We go, for instance, into a garden and pluck a flower; and, as we permit our eye to wander over it and to behold the various elements of its graceful beauty, we not only see the flower, but the eye of faith, making a telescope of the bodily eye, and reading the invisible in the visible, sees, also, the God of the flower. Often has the devout Christian, in all ages of the world used expressions, which indicate the fact of this divine perception. "The God, whom I love," he says, "shines upon me from these blooming leaves." And the expressions he uses convey a great truth to him, however they may fail to convey it to others. That flower is God's development.

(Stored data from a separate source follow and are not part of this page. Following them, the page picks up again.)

DFT results

- a shorted capacitor of wurtzite Al0.67Sc0.33N (0001) between Ti-ended TiN(111) electrodes, 8 cation planes thick, ordered alloy with zigzag chains of the rarer cation, at -1% biaxial strain, rock-salt TiN strained to fit the film, abrupt single-domain model, planes counted from the interface that the polarization points away from: r²SCAN+rVV10 (remark: not checked against measurements; the electrode is strained by up to 6.5%) out-of-plane polar cation-anion offset in cation plane 1 0.66 Å, out-of-plane polar cation-anion offset in cation plane 2 0.55 Å, out-of-plane polar cation-anion offset in cation plane 3 0.56 Å, out-of-plane polar cation-anion offset in cation plane 4 0.57 Å, out-of-plane polar cation-anion offset in cation plane 5 0.57 Å, out-of-plane polar cation-anion offset in cation plane 6 0.57 Å
- a shorted capacitor of wurtzite Al0.67Sc0.33N (0001) between RuO2-ended SrRuO3(001) electrodes, 8 cation planes thick, ordered alloy with zigzag chains of the rarer cation, cubic perovskite SrRuO3 strained to fit the film, single domain, planes counted from the interface that the polarization points away from: r²SCAN+rVV10 (remark: not checked against measurements; the electrode is strained by up to 6.2%; an electrode reconstructed; an interface reacted) out-of-plane polar cation-anion offset in cation plane 1 0.78 Å, out-of-plane polar cation-anion offset in cation plane 2 0.45 Å, out-of-plane polar cation-anion offset in cation plane 3 0.44 Å, out-of-plane polar cation-anion offset in cation plane 4 0.44 Å, out-of-plane polar cation-anion offset in cation plane 5 0.45 Å, out-of-plane polar cation-anion offset in cation plane 6 0.45 Å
Calculations on a regular C-C bond with added F near the interface of SiO2 on the polar faces of 4H-SiC (model 4) (1.1 Å into the 4H-SiC from interface 1, the Si face, (0001), of 4H-SiC against SiO2) with TASK (remark: one site in one model; shallow levels aren't counted; the passivant doesn't stay bonded at the defect; the defect moves or rebonds away from this site) yield a most stable defect charge state at the valence-band edge of 4H-SiC of 1 e and a lowest-formation-energy charge state at the 4H-SiC conduction band minimum of -1 e.
Calculations on interstitial H near the interface of Al2O3 on 4H-SiC(0001) (5.2 Å into the 4H-SiC from interface 1, the Si face, (0001), of 4H-SiC against Al2O3, bonded to 1 C + 1 Si at charge +1, bonded to 4 Si at charge -1) with DFT-HSE06 (remark: one site in one model; shallow levels aren't counted) yield a most stable defect charge state at the valence-band edge of 4H-SiC of 1 e and a lowest-formation-energy charge state at the 4H-SiC conduction band minimum of -1 e.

DFT results

When ordered Ge$_{1.5}$Sn$_{1.5}$N$_4$ (space group Pm, monoclinic) (+1% strain applied along the [001] axis) is calculated with GGA-PBE, the effective mass of electrons is 0.13 m0.
We ran GGA-PBEsol on 3C-silicon carbide (space group F-43m, cubic) and found that its ΔH$_f$ is -0.27 eV/atom. As measured, it has a formation enthalpy of -65.3 kJ/mol (β, cubic, 298 K).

First-principles data

Cs3Ag2PuCl9 (P-3m1) / r2SCAN+rVV10 / formation energy -1.90 eV/atom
Calculated properties

## the gas-phase dissociative ionization e⁻ + CuCp(PMe3) → Cu(PMe3) + Cp⁺ + 2 e⁻
B2GP-PLYP-D3(BJ)//ωB97X-D3(BJ) results
remark: not checked against measurements
reaction threshold energy from thermochemistry at 0 K: 12.09 eV

## cubic zinc-blende GaN with 41.7% of the cations substituted by In, stress-free, one quasi-random Ga28In20N48 cell
HSE06 on r2SCAN+rVV10 geometries results
remark: this method missed its lab check
computed band gap Eg (counting any defect levels): 1.7 eV

## Al on Ga's site with added H near the interface of amorphous SiO2 on amorphous InGaZnO4 (model 2), 6.4 Å into the amorphous InGaZnO4 from interface 1
HSE results
remark: one site in one model; not checked against measurements
H binding energy relative to interstitial H 5.0 Å into a-InGaZnO4, positive if bound, EF at the VBM of a-InGaZnO4: 0.65 eV
energy to release H to an interstitial site 5.0 Å into amorphous InGaZnO4, Fermi level at mid-gap of amorphous InGaZnO4: 0.65 eV
E_bind (> 0 if bound) relative to interstitial H 5.0 Å into amorphous InGaZnO4, EF at CBM (a-InGaZnO4): 0.65 eV

## bare Ru(0001), tetrakis(dimethylamido)titanium adsorbed on a full inhibitor layer of bis(dimethylamino)dimethylsilane (bound by SiMe2(NMe2)2 → SiC6H17N2* + ½ H2; 1.9 per nm²), 1.57 nm² cell
optB88-vdW//r2SCAN+rVV10 results
remark: not checked against measurements
adsorption energy for molecular (undissociated) adsorption, negative if favorable: -0.84 eV

## gaseous NiCl, name: nickel monochloride
binary-encounter-Bethe (BEB) theory on Hartree-Fock orbitals with an ωB97M-V threshold results
remark: not checked against measurements; its ionization threshold is unsure; Hartree-Fock's electronic state may differ from DFT's; an electronic state is unsure
Maxwellian-averaged ionization rate coefficient at an electron temperature of 2 eV: 3.7e-16 m³/s
Maxwellian-averaged ionization rate coefficient at an electron temperature of 3 eV: 2.5e-15 m³/s
Maxwellian-averaged ionization rate coefficient at an electron temperature of 5 eV: 1.3e-14 m³/s
Maxwellian-averaged ionization rate coefficient at an electron temperature of 10 eV: 5.9e-14 m³/s

## V_O defect in amorphous In-Ga-Zn oxide, In/Ga/Zn = 5/1/3, mean over sites
DD-PBE0 results
remark: a learned potential made the glass; not checked against measurements; in r2SCAN it would probably ionise first at most sites; a larger cell would probably lower r2SCAN's barrier at most sites
lowest vacancy hopping barrier for a single hop in the 0 charge state: 1.80 eV

## second transition state in the aqueous cleavage of the In-As bond of In(OH)2(H2O)-AsH2 (a cluster model of InAs) by acetic acid, 3 further explicit waters, etchant at 1 mol/L, a path on which the metal first binds the new group; at this point: In-O forms and H transfer
ωB97M-V/SMD//B3LYP-D4 results
Wiberg bond index (WBI) for the In-As bond to the departing group: 0.76
intrinsic atomic orbital (IAO) charge on the In center: 1.37 e
q_IAO(leaving As): 0.10 e
In-O WBO (bond being formed): 0.15

## α-cristobalite SiO2(101) with 4.9 NH2/nm², reaction N-H* + AlCl3 → N-AlCl2* + HCl (first ligand exchange), 1.63 nm² cell
ωB97M-V//r2SCAN+rVV10 results
remark: r2SCAN+rVV10 missed its lab check on barriers; a higher saddle may lie on the way; the surface is metastable, as it has a lower form
forward reaction barrier from the adsorbed state: 1.18 eV
ETS − E(separated reactants): -1.13 eV
Ea,rev (from adsorbed products): 0.16 eV
overall reaction barrier, maximum energy rise from any state to a subsequent state, including product desorption: 1.39 eV

## the reaction Al(acac)(CH3)2* → Al(CH3)2* + acac* on Mo(321), acac: acetylacetonate
RPBE//rev-vdW-DF2 results
remark: this method puts whole depositions too far uphill
ΔrE for separately adsorbed species: 0.01 eV

## CuAu-ordered GaAlAs2, germanium substitutional on gallium, an ordered alloy
DD-RSH-CAM results
remark: not converged with the cell's size; a lower state may be missing; a charge may not be stable; this method missed its lab check on levels
photoluminescence linewidth at 300 K for recombination of a valence-band hole with the defect in charge state 0: 0.26 eV

## monoclinic zirconium(IV) oxide (#14), chlorine substitutional on oxygen, in its lowest form at each charge
HSE results
remark: not checked against measurements
ΔE_form at ε_vol = -1.5% (hydrostatic), q = -1, EF at VBM: 129 meV
ΔE_form at ε_vol = +1.5% (hydrostatic), q = -1, EF at VBM: -146 meV
strain-induced shift in formation energy under -2% in-plane biaxial strain on (001), q = -1, EF = E_VBM: 689 meV
strain-induced shift in formation energy under +2% in-plane biaxial strain on (001), q = -1, EF = E_VBM: -574 meV
change in defect formation energy at -1% strain under uniaxial stress along [100], charge state -1, Fermi level at the VBM: 57 meV
change in defect formation energy at +1% strain under uniaxial stress along [100], charge state -1, Fermi level at the VBM: -68 meV

## halite-structured GaN with a cation-site Be occupancy of 8.33% and an anion-site O occupancy of 8.33%, stress-free, one quasi-random Ga44Be4N44O4 cell
DFT-LDA results
remark: the same calculation in HSE06 missed its lab check
computed band gap Eg (counting any defect levels): 0.9 eV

First-principles data

Q: What does HISS give for a Pt atom occupying an Y lattice site (Pt_Y) in CrB-type yttrium monosilicide (Cmcm, orthorhombic) (6.25% Pt-doped)?
A: The density of states within about 0.4 eV of the Fermi level is 0.400 states/eV per atom.

Q: What does r²SCAN+SOC give for a Cu atom occupying a Si lattice site (Cu_Si) in barium disilicide (P6/mmm, hexagonal) (site fraction 1/24) (remark: doubtful: the cells may differ in a second way, such as a distortion that only some of them made, so their differences needn't come from the stated change)?
A: The density of states within about 0.4 eV of the Fermi level is 0.437 states/eV per atom.

Q: What does r²SCAN+SOC give for Ga6 Ir2 Rh1 (P3̄m1, trigonal)?
A: The density of states within about 0.4 eV of the Fermi level is 0.404 states/eV per atom.

Task: estimate the hybrid DFT (HSE06) result for Si substituting for Al (11-fold site) in CrPt2Al4 (C2/m) (1 in 24).
Answer: density of states within about 0.4 eV of the Fermi level 0.146 states/eV per atom and largest spin moment on one atom 3.526 μB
Q: What does G0W0@r²SCAN give for Ba(ClO₃)₂·H₂O (C2/c)?
A: The calculated electronic energy gap E_g in the G0W0 approximation is 9.09 eV.

Task: estimate the G0W0@r²SCAN result for GaBiS₃ (Ama2).
Answer: calculated electronic energy gap E_g in the G0W0 approximation 2.66 eV

Task: estimate the G0W0@r²SCAN result for Zn2BeTe3 (Cc) (against: water).
Answer: calculated electronic energy gap E_g in the G0W0 approximation 3.20 eV

Q: What does G0W0@r²SCAN give for CaLi₂GeO₄ (I4̄2m)?
A: The calculated electronic energy gap E_g in the G0W0 approximation is 7.33 eV.

Task: estimate the G0W0@r²SCAN result for Li₂C₂O₂N₈·4H₂O (P1̄).
Answer: calculated electronic energy gap E_g in the G0W0 approximation 5.92 eV

Q: What does G0W0@r²SCAN give for La6TeO12 (R-3)?
A: The calculated electronic energy gap E_g in the G0W0 approximation is 5.18 eV.

Q: What does G0W0@r²SCAN give for MgB₄ (Pnma)?
A: The calculated electronic energy gap E_g in the G0W0 approximation is 0.79 eV.

Task: estimate the G0W0@r²SCAN result for KTbSe4 (P4/nbm) (remark: 4f levels left out).
Answer: calculated electronic energy gap E_g in the G0W0 approximation 1.76 eV
Experimentally, it has a band gap of 1.65 eV (UV-vis reflectance).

Calculated properties

Compound & Case & Theory & Remark & ETS − [E(neutral passivated site) + E(H2O, gas)] [eV] \\
\hline
O_3≡Si• defect near the interface of SiO2 on the polar faces of 4H-SiC & 4.6 Å into the amorphous SiO2 from interface 1, the Si face, (0001), of 4H-SiC against SiO2, total charge 0, reaction: Si-Cl + H2O → Si-OH + HCl & DFT (r2SCAN) & one path at one site in one model; an end point may not be fully relaxed; a higher saddle may be missing; not checked against measurements & 1.07 \\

Formula & Space group & experiment & Functional & Remark & Volume [Å³ per atom] \\
\hline
InW & Pm-3m, cubic & - & r2SCAN & - & 18 \\
MoRu & Pm-3m, cubic & - & PBE & - & 15 \\
CsBiRe2O8 & P-3m1, trigonal & - & LDA & - & 20 \\
Au2PdBi & P4/mmm, tetragonal & - & PET-MAD-S 1.6 (machine-learned potential) & - & 19 \\
ScInO3 & R3c, rhombohedral & - & r2SCAN & - & 12 \\
alpha-PtO2 & P-3m1, trigonal & - & r2SCAN+D3(BJ) & - & 12 \\
NbWReS6 & Cm, monoclinic & - & PBE+D3(BJ) & - & 17 \\
PtAu & P4/mmm & - & EAM (force field) & doubtful: it relaxed to a cell whose proportions differ from the given one's by over 8% & 16 \\
CSi3 & P21/m & - & PBEsol & - & 15 \\
CsKAgSbCl6 & F-43m, cubic & - & PBEsol & - & 29 \\
CoPd & P-3m1, trigonal & - & MEAM (force field) & - & 13 \\
HfO2 & P42/nmc & HfO2 (P21/c): volume = 11.53 Å³/atom (diffraction) & PET-OMat-S (machine-learned potential) & - & 11 \\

First-principles data

rhombohedral SnCs2S2O8 in R-3m
functional: RS-DDH
computed band gap: 6.49 eV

hexagonal ScSe (P6_3/mmc) by r2SCAN → G 52.6 GPa, Young's modulus E 131 GPa, Poisson's ratio 0.25, crystal density 4.98 g cm⁻³, bulk modulus 85.3 GPa, universal elastic anisotropy (AU) 0.62
tetragonal Ag2CoI4 (I-42m) by r²SCAN+U+rVV10 → highest spin moment in any atom-centred sphere 2.58 μ_B
orthorhombic Cs2LiO4V (Cmc2_1) by r2SCAN → magnitude of e²qQ/h at the V site 3.31 MHz, highest NQR transition frequency for V 0.709 MHz
FrBeCl3 (C2/m) by r²SCAN+rVV10 → electron effective mass along b 0.37 mₑ, effective mass of electrons at an angle of 2° to the crystallographic a axis 0.38 mₑ, electron effective mass in a direction tilted 2 degrees from the perpendicular to the ab plane 0.40 mₑ
triclinic BaCaCo2F8 (P-1) by r²SCAN+U → principal component of the electric field gradient at the barium site 7.60 ×10²¹ V/m², EFG asymmetry (Ba) 0.85, magnitude of e²qQ/h at the Ba site 43.4 MHz, highest NQR transition frequency for Ba 24.1 MHz, principal component of the electric field gradient at the calcium site 2.10 ×10²¹ V/m², EFG asymmetry (Ca) 0.85
Tl2MgCdBr6 (R-3) by r²SCAN+rVV10 → calculated energy gap 2.79 eV
hexagonal Sc6TcTl2 (P-62m) by r2SCAN → formation energy per atom -0.32 eV per atom
monoclinic Au8Ca3Sn3 (C2/m), 119Sn Mössbauer spectrum by r2SCAN → average Mössbauer isomer shift (IS) referenced to CaSnO3 or SnO2 1.87 mm/s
formula  functional  remark  energy of reaction with all species adsorbed separately [eV]
elementary step Ru(PF3)5* + * → Ru(PF3)4* + PF3* on Ru(0001)  RPBE//rev-vdW-DF2  this method puts whole depositions too far uphill  -1.14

At the revPBE+D3(BJ) level, α-quartz SiO2 (P3121) (remark: doubtful: it includes the strain energy of another functional's geometry) shows a relative energy E_rel (reference: P41212 structure) of -25.49 meV per atom.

Calculated properties

Al2 B1 P3 (Immm, No. 71) by HSE03 => N(E) within ~0.2 eV of E$_F$ 0.301 states/eV per atom
Ge4 P4 Ru1 (P1, No. 1), ε$_{biax}$ = +1.5% in the (001) plane by DFT-r2SCAN (remark: without LO-TO splitting) => highest-frequency Γ mode without LO–TO splitting 409 cm^-1
GaPSe4 (P-42c) by rVV10 => hole conductivity effective mass (directional harmonic mean) 0.915 mₑ, isotropic shear modulus μ (Hill approximation) 8.18 GPa, polycrystalline Young's modulus (Hill) 21.48 GPa, second-order elastic constant C$_{11}$ 52.83 GPa, second-order elastic constant C$_{12}$ 2.81 GPa
V2AlC (R3m) by DFT-PBEsol => N(E) within ~0.2 eV of E$_F$ 0.528 states/eV per atom, ⟨v$_F$⟩ 3.228 10⁵ m/s, isotropic shear modulus μ (Hill approximation) 138.1 GPa, polycrystalline Young's modulus (Hill) 330.3 GPa, unscreened plasma energy averaged over polarisation directions 4.050 eV, ħω_p,ab 4.712 eV [expt.: V2AlC (P63/mmc): shear modulus = 116 GPa, Young's modulus = 277 GPa (polycrystal, sound velocity)]
Cd2 Se1 Te2 Zn1 (C222, No. 21) by optB88-vdW => cell volume per atom 28.3 Å³ per atom
ScZn2SbO6 (R3), +3.6% uniaxial strain along [0001] by DFT-PBEsol (remark: without LO-TO splitting) => highest-frequency Γ mode without LO–TO splitting 682 cm^-1
NaCl-type MgSe, -1.5% [111] uniaxial strain by DFT-r2SCAN => ΔE vs. the undeformed cell 1.690 meV per atom, σ$_{uniaxial}$ (tensile > 0) -1.759 GPa
dehydroxylated pyrophyllite (Al$_2$Si$_4$O$_{11}$) (P-1, No. 2) by evGW0@r²SCAN => calculated energy band gap 7.83 eV
Al1 S1 Si1 (R-3m, No. 166), pressure: 1 GPa by r²SCAN+D3(BJ) => volumetric change -2.262 %
Au1 Br1 Cl1 I1 Na4 (P2/m, No. 10), +0.8% [001] uniaxial strain by DFT-PBEsol (remark: without LO-TO splitting) => highest-frequency Γ mode without LO–TO splitting 195 cm^-1
Ag1 Ga1 O8 Se2 (C2/m, No. 12) by DFT-HSE06 => calculated smallest valence-to-conduction band gap at the same k-point 3.399 eV
Al1 Br5 H2 (P1, No. 1) by rev-vdW-DF2 => effective mass of electrons 0.40 mₑ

It is not only God present indirectly by a material token, by a mere manifested sign, while the reality of the thing signified is absent; but it is God present as a being, living, perceptive, and operative. We do not mean to say, that God and the flower are identical. Far from it. But what we do mean to say is, — that the life of God lives and operates in the life of the flower. It is not enough to say, as we contemplate the flower, that God created it; implying, in the remark, that, having created it, he then cast it upon the bosom of the earth to live or die, as a thing friendless and uncared for. This is the low view which unbelief taken. The vision of faith sees much further than this. God is still in it; — not virtually, but really; not merely by signs, but as the thing signified. God is the "God of the living." And while the flower lives, he, who made it, is still its vital principle just as much as when his unseen hand propelled it from its stalk; not only the author, but the support of its life, the present and not the absent source of its beauty and fragrance, still delighting in it as an object of his skill and care.
The sanctified mind realizes this in a new and higher sense; — so much so that the truly holy man enjoys especial intercourse with God, and enters into a close and divine unity with him, when he walks amid the various works which nature, or rather the God of nature, constantly presents to his view.
— edited from A Treatise on Divine Union (1851) Part 6, Chapter 8.